Likes: It must be fast; after all, it won. The striking Darth Vader look is the result of an unusually integrated design, which hides cables inside the tubes and seamlessly blends a clip-on water bottle up front and a storage compartment on the top tube. Although road racers can remove the latter items to meet UCI requirements, the bike is actually more aero with them on, Scott claims. Nice wind-cheating touches to the frame include a relatively small down-tube profile (to cut the side-gust disturbance in windy Hawaii) and "turbo" chain stays, which have a slight drill-bit-like twist from vertical to flat, from front to rear (which supposedly cleans up "dirty" air turbulence). The wheel set, Zipp's 404 front and 808 rear, is the Ironman gold standard. Despite all the aerodynamic stuff, it's fairly comfortable during a grueling 112-mile ride because of the height-adjustable aero bars.

Dislikes: It's not tax deductible.

Price: $11,999; Premium model, $6,999.

Two, three, four bikes in one

Pivot LES Fat: Do-it-all carbon-framed, non-suspension mountain bike with massive wheel clearance and adjustable chain stays to accommodate a wide range of tire sizes, including 4-inch-wide "fat" tires, 29er off-road wheels, and skinny road wheels.

Likes: The versatility. Fat bikes are cool and everyone wants one — until the snow melts. Now, instead of a heavy, ponderously slow hippo taking up space in your garage all spring, summer and fall, you just swap out the wheels and get a 29er mountain bike, a road touring bike, a single speed, 10-speed or 20-speed, or something in-between. To keep an ideal geometry and tire clearance for whatever wheels and tire combo you choose, the bike includes Pivot's patented Swinger II dropout system, which effectively adjusts chainstay length via an indexed adjustment arc of the dropouts. To maintain proper front-end angles, it comes with two headset cup options (0 millimeters and 18 mm). The bike is RockShox Bluto suspension-fork compatible, and includes Pivot's internal routing and access ports, rear rack mounts, internal dropper post routing and three water bottle mounts. The frame and fork together weigh 5.2 pounds.

Dislikes: Are you ready to have a lot of extra wheels lying around?

Price: $2,599 for frame/fork/headset; $4,699 for complete bike with carbon fork and Sram XO1.

Easy take-apart tandem

Ritchey Break-Away Double Switchback Tandem: Steel-framed tandem that comes apart in several sections and packs in two suitcases (included).

Likes: Easy to travel with.
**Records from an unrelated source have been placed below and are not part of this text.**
{"compound": "monoclinic NbZn", "space_group": "#11", "method": "r²SCAN", "mean Nb-site bond distance (CN = 14) [Å]": 2.946}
DFT results

Crystal & Symmetry & Method & a [Å] & Lattice constant c [Å] & Density [g/cm³] & Average nearest-neighbor distance ⟨dNN⟩ [Å] & Shortest nearest-neighbor distance [Å] \\
\hline
Cr2SbTe & P-6m2 & DFT-PBEsol & 3.996 & 5.816 & 7.295 & 2.721 & 2.716 \\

Computed values

According to DD-RSH-CAM, the point defect P_Ga in GaSb-I has a lowest stable defect charge state of 0.00 e. At the r2SCAN with HSE06 band edges level, the point defect Fe_i in HfZrO4 (P-1, no. 2) (an ordered alloy) (remark: a lower state may be missing; a charge may not be stable; the carriers may be the host's own; a further charge may be stable) shows a lowest stable defect charge state of -2 e. According to r2SCAN+rVV10 with HSE06 band edges, the point defect Au_Sn in alpha-SnO (P4/nmm, no. 129) (remark: a charge may not be stable; this method missed its lab check) has a lowest stable defect charge state of -2 e. At the hybrid DFT (HSE06) level, the point defect Ru_W in 2H-WS2 (P6_3/mmc, no. 194) (remark: a lower state may be missing) shows a lowest stable defect charge state of -1 e. According to hybrid DFT (HSE06), the point defect O_P in In4AsP3 (P-43m, no. 215) (an ordered alloy) (remark: a charge may not be stable; this method missed its lab check) has a lowest stable defect charge state of -1 e. At the DD-RSH-CAM level, F on S's site in 2H-MoS2 (P63/mmc) (remark: a charge may not be stable; this method missed its lab check) shows a lowest stable defect charge state of -1 e. According to r2SCAN with HSE06 band edges, La on Si's site in 3C-SiC (F-43m) (remark: a further charge may be stable; this method missed its lab check) has a lowest stable defect charge state of -1 e. According to DD-RSH-CAM, the point defect O_Ge in diamond-cubic Ge (Fd-3m, no. 227) (remark: a charge may not be stable; a further charge may be stable; this method missed its lab check) has a lowest stable defect charge state of -2 e. At the hybrid DFT (HSE06) level, In on Hf's site in monoclinic HfO2 (P21/c) (remark: not checked against measurements) shows a lowest stable defect charge state of -1 e. According to DD-RSH-CAM, the point defect Hf_Zr in ZrO2 (P4_2/nmc, no. 137) has a lowest stable defect charge state of 0.00 e. At the DD-RSH-CAM level, the point defect Ta_Al in YAl3N4 (Cm, no. 8) (an ordered alloy, on the 2a site with 4 N neighbours at a mean 1.95 Å) (remark: a charge may not be stable) shows a lowest stable defect charge state of -1 e. At the hybrid DFT (HSE06) level, Si on Ti's site in tetragonal BaTiO3 (P4mm) (remark: the perfect host is probably unstable at 0 K) shows a lowest stable defect charge state of 0.00 e. According to r2SCAN with HSE06 band edges, the point defect W_i in CuAu-ordered GaAlAs2 (an ordered alloy) (remark: a lower state may be missing) has a lowest stable defect charge state of 0.00 e. According to r2SCAN with HSE06 band edges, the point defect Cl_i in ScAl7N8 (Cm, no. 8) (an ordered alloy) (remark: a lower state may be missing) has a lowest stable defect charge state of -1 e.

{"compound": "Na2BeSiSe4", "space_group": "C2", "method": "r²SCAN", "hole self-trapping energy [eV]": 0.12, "depth of the self-trapped hole's level [eV]": 0.79}
{"compound": "Ag2Au4Ga3Al3O12", "space_group": "C2/m", "method": "r²SCAN", "remark": "no self-trapped carrier was found", "hole self-trapping energy [eV]": 0.00}
{"compound": "Nb4XeF22", "space_group": "P1", "method": "r2SCAN+rVV10", "hole self-trapping energy [eV]": 1.46, "depth of the self-trapped hole's level [eV]": 3.76}
{"compound": "wulfenite (PbMoO4)", "space_group": "I4_1/a", "method": "r2SCAN+rVV10", "remark": "no self-trapped carrier was found", "hole self-trapping energy [eV]": 0.00}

We ran DFT (PBE) on In at the Si position (InSi) in a sheet of SiTe₂ (14.3% In) and found that its D(E) averaged from about 0.4 eV below to about 0.4 eV above EF is 0.488 states/eV per atom.
When NiFe(101̄0) surface (space group R3̄m) (5.1 Å film) is calculated with DFT (PBE), the magnetic moment per atom is 1.80 μ_B/atom.
When S at the C position (SC) in HfC (space group I4/mmm) (under +0.5% of biaxial strain in the (001) plane, 1 in 16) is calculated with DFT (PBEsol), the cell length a is 3.272 angstrom, the c lattice constant is 4.645 angstrom, the average distance from the impurity site to the 6 nearest atoms is 2.440 angstrom and the volume change per atom is 1.063 %.
We ran SevenNet-0+D3(BJ) (machine-learned potential) on a neutral Ge vacancy defect (VGe) (site 3 of 3) in ordered Ge₁.₅Si₁.₅N₄ (space group Pm) (28-atom cell, from the pure elements) and found that its formation energy is 9.00 eV.
When the (100) surface of rutile VO2 (space group P42/mnm) (9.2 Å film) is calculated with DFT (PBE), the magnetic moment per atom is 0.33 μ_B/atom.
When a neutral S vacancy (next to 3 W) in NbWS2Se2 (space group P3m1) (24-atom cell) is calculated with r2SCAN+SOC, the D(E) averaged from about 0.4 eV below to about 0.4 eV above EF is 0.413 states/eV per atom.
We ran vdW-DF2 on Ag4I3Br (space group Pm-3m) and found that its formation energy per atom is -0.57 eV per atom.
As measured, YSi (Cmcm) has a formation enthalpy of -135 kJ/mol (298 K). We ran DFT (PBE) on CrB-type YSi and found that its formation energy per atom is -0.86 eV per atom.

The biggest hassle of a tandem (I know — I own one) is transporting it, a problem solved by Ritchey's simple, ingenious Break-Away system. The system requires a simple unscrewing of a few quick-disconnect cables and tightening/loosening three frame couplers with standard 4 mm and 5 mm Allen wrenches (as opposed to specific tools required on coupling systems used on other tandems). An additional benefit: You get two bikes in one, as the disk-brake-outfitted frame accepts 700c road wheels/tires and 27.5 mountain-bike wheels/tires.

Dislikes: All tandems are expensive, and this is no exception. It'll be twice the price below when you're done building the bike, which is only available as a frame and fork.

Price: $2,995 (frame and fork only).

Beginner disk-brake road bike

GT Grade Alloy Claris: Economy 16-speed aluminum road bike with a carbon fork and disk brakes.

Likes: A real deal. Somebody at GT is a good shopper, because combining an aluminum alloy frame with carbon-fiber fork, disk brakes and Shimano's Claris 16-speed drivetrain gives you a fast and safe beginner road bike at a price no other big-name brand can touch. Disk brakes are simply better than the century-old rim brakes, but not all road bikes have them yet — especially at this price. You can pay a couple hundred more to upgrade to nicer 20-speed bikes from Diamondback, KHS and GT itself, but for a good, economical intro to road cycling, the Grade Claris makes the grade. GT's signature "triple triangle" frame design is distinctively stylish too. The stock 28c-width tires are comfy enough to ride all day on and can handle some gentle fire roads.

Dislikes: It lacks a triple chain ring (i.e. "granny gear") for getting up hills at a slow, easy pace, which some beginners may miss.

Price: $870.

Wallack is the coauthor of "Bike for Life: How to Ride to 100 — and Beyond."